The Psalter of 1912 contains these verses to be sung the way the psalmist of Psalm 42 sang at night:

    How long wilt Thou forget me,
        O Lord, Thou God of grace?
    How long shall fears beset me
        While darkness hides Thy face?
    How long shall griefs distress me
        And turn my day to night?
    How long shall foes oppress me
        And triumph in their might?
    O Lord my God, behold me
        And hear mine earnest cries;
        Lest sleep of death enfold me,
        Enlighten Thou mine eyes;
        Lest now my foe insulting
        Should boast of his success,
        And enemies exulting
        Rejoice in my distress.

These are not jubilant songs. But they are songs of faith. And they are shaped by thinking and feeling with God in the Psalms.

Preach

Next, the psalmist preaches to his own soul. Verse 5: “Why are you cast down, O my soul, and why are you in turmoil within me? Hope in God; for I shall again praise him, my salvation and my God.” Oh, how crucial this is in the fight of faith. We must learn to preach the truth to ourselves. Listen to Lloyd-Jones take hold of this verse:

Have you realized that most of your unhappiness in life is due to the fact that you are listening to yourself instead of talking to yourself? Take those thoughts that come to you the moment you wake up in the morning. You have not originated them, but they are talking to you. They bring back the problems of yesterday, etc. Somebody is talking. Who is talking to you? Your self is talking to you. Now this man’s treatment [in Psalm 42] was this: Instead of allowing this self to talk to him, he starts talking to himself. “Why art thou cast down, O my soul?” he asks. His soul had been depressing him, crushing him. So he stands up and says, “Self, listen for a moment. I will speak to you.” (Spiritual Depression, 20–21)
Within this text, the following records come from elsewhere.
Simulation summary

| crystal | symmetry | case | functional | remark | result |
|---|---|---|---|---|---|
| C4H10Br2CuN10 | P-1 | pressure: 8 GPa | r2SCAN+D3(BJ) | - | hole mass (harmonic mean over directions) 2.664 m_e; largest spin moment on one atom 0.592 μB |
| C18H12P4 | P-1 | - | DFT-LDA | - | hole mass (harmonic mean over directions) 1.750 m_e |
| C5H5BrClN | Pca21 | pressure: 0.5 GPa | DFT-LDA | doubtful | hole mass (harmonic mean over directions) 3.790 m_e |
| Cl | I-43m | - | mBEEF | - | hole mass (harmonic mean over directions) 3.278 m_e |
| Lu8O8H7F | R3m | at 5 GPa | r2SCAN+SOC | - | hole mass (harmonic mean over directions) 1.264 m_e |
| PbHfO3 | P4mm | - | DFT-LDA | - | hole mass (harmonic mean over directions) 0.519 m_e |
| CdNiC2O6 | R-3 | - | HISS | - | hole mass (harmonic mean over directions) 1.589 m_e; largest spin moment on one atom 1.797 μB |
| NaSnF2Cl | P21/m | - | DFT-LDA | doubtful | hole mass (harmonic mean over directions) 1.594 m_e |
| Cd2Zn2Hg2S3Se3 | P1 | P1 atomic arrangement with 75% mixed pairs | DFT (PBEsol) | - | hole mass (harmonic mean over directions) 0.137 m_e; energy relative to the Cm order -12.24 meV/atom |
| PbV2O6 | P-31m | - | r2SCAN meta-GGA | - | hole mass (harmonic mean over directions) 0.596 m_e |
| C4H6O2 | Fdd2 | pressure: 4 GPa | optPBE-vdW | doubtful | hole mass (harmonic mean over directions) 3.676 m_e |
| MoWN4 | P-6m2 | - | DFT (PBEsol) | - | hole mass (harmonic mean over directions) 0.420 m_e |
| BaSrBi4O12 | C2/m | - | optPBE-vdW | doubtful | hole mass (harmonic mean over directions) 4.122 m_e |
| natrochalcite-type RbH3Cu2S2O10 | - | at the lattice parameters of KH3Cu2S2O10 | r2SCAN meta-GGA | doubtful | hole mass (harmonic mean over directions) 2.973 m_e |
| C16H6F4N2O2 | P21/c | at 4 GPa | r2SCAN+D3(BJ)-ATM | doubtful | hole mass (harmonic mean over directions) 3.059 m_e |
| Ba2Ag4Sn2SeS5Te2 | P1 | - | vdW-DF | - | hole mass (harmonic mean over directions) 0.497 m_e |
| Cs2H2Te | C2/c | +2% biaxial strain in the (010) plane | r2SCAN+rVV10 | doubtful | hole mass (harmonic mean over directions) 2.080 m_e |
| AgGaS2 | P3m1 | +3% [11-20] uniaxial strain, lateral dimensions fixed | DFT (PBEsol) | doubtful | hole mass (harmonic mean over directions) 0.559 m_e |
| Sr3CdSb2O9 | P-3m1 | - | r2SCAN meta-GGA | doubtful | hole mass (harmonic mean over directions) 0.880 m_e |
| Al2CS | I-42d | - | TASK | doubtful | hole mass (harmonic mean over directions) 0.566 m_e |
| Ba2PdTe | R-3m | - | r2SCAN meta-GGA | - | hole mass (harmonic mean over directions) 0.259 m_e; shear modulus (Hill average) 15.91 GPa; Young's modulus (Hill average) 40.49 GPa; elastic constant C11 49.03 GPa; elastic constant C12 17.66 GPa |
| CdHg3PbSe5 | Imm2 | - | r2SCAN meta-GGA | doubtful | hole mass (harmonic mean over directions) 0.176 m_e |
| Sc2VPO8 | I-4m2 | pressure: 3 GPa | AM05 | - | hole mass (harmonic mean over directions) 4.164 m_e |
| Bi4S3Te3 | Cm | +3% (0001) biaxial strain | r2SCAN+D3(BJ) | - | hole mass (harmonic mean over directions) 1.724 m_e; energy relative to the unstrained cell 13.76 meV/atom; mean in-plane stress, positive in tension 2.369 GPa |
| K2Ga2IBr5 | P1 | - | DFT-LDA | - | hole mass (harmonic mean over directions) 0.641 m_e |
| Rb2KCu3Sb2 | R-3m | - | r2SCAN meta-GGA | - | hole mass (harmonic mean over directions) 0.812 m_e |
| C14H8S6 | P21/c | pressure: 3 GPa | PBEsol+D3(BJ) | - | hole mass (harmonic mean over directions) 1.834 m_e |
| PbI2 | - | sheet, -1% biaxial strain in its plane | rSCAN | - | hole mass (harmonic mean over directions) 1.187 m_e; energy relative to the unstrained cell 0.783 meV/atom; mean in-plane stress, positive in tension -0.205 N/m |
| Pb4H6Cl10Si4 | P-1 | pressure: 4.5 GPa | r2SCAN+D3(BJ) | - | hole mass (harmonic mean over directions) 0.544 m_e |
| NaSeO4 | P-1 | - | r2SCAN+rVV10 | doubtful | hole mass (harmonic mean over directions) 8.318 m_e |
| Cs2AlGaS4 | C2 | - | DFT-LDA | doubtful | hole mass (harmonic mean over directions) 2.081 m_e |
| C16H4Cl4N4 | P-1 | -0.5% (010) biaxial strain | r2SCAN+D3(BJ)-ATM | doubtful | hole mass (harmonic mean over directions) 1.531 m_e |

On this side of the cross, we know the greatest ground for our hope: Jesus Christ crucified for our sins and triumphant over death. So the main thing we must learn is to preach the gospel to ourselves:

Listen, self: If God is for you, who can be against you? He who did not spare his own Son but gave him up for you, how will he not also with him graciously give you all things? Who shall bring any charge against you as God’s elect? It is God who justifies. Who is to condemn? Christ Jesus is the one who died — more than that, who was raised — who is at the right hand of God, who indeed is interceding for you. Who shall separate you from the love of Christ? (Romans 8:31–35, paraphrased)

Learn to preach the gospel to yourself. If this psalmist were living after Christ, that is what he would have done.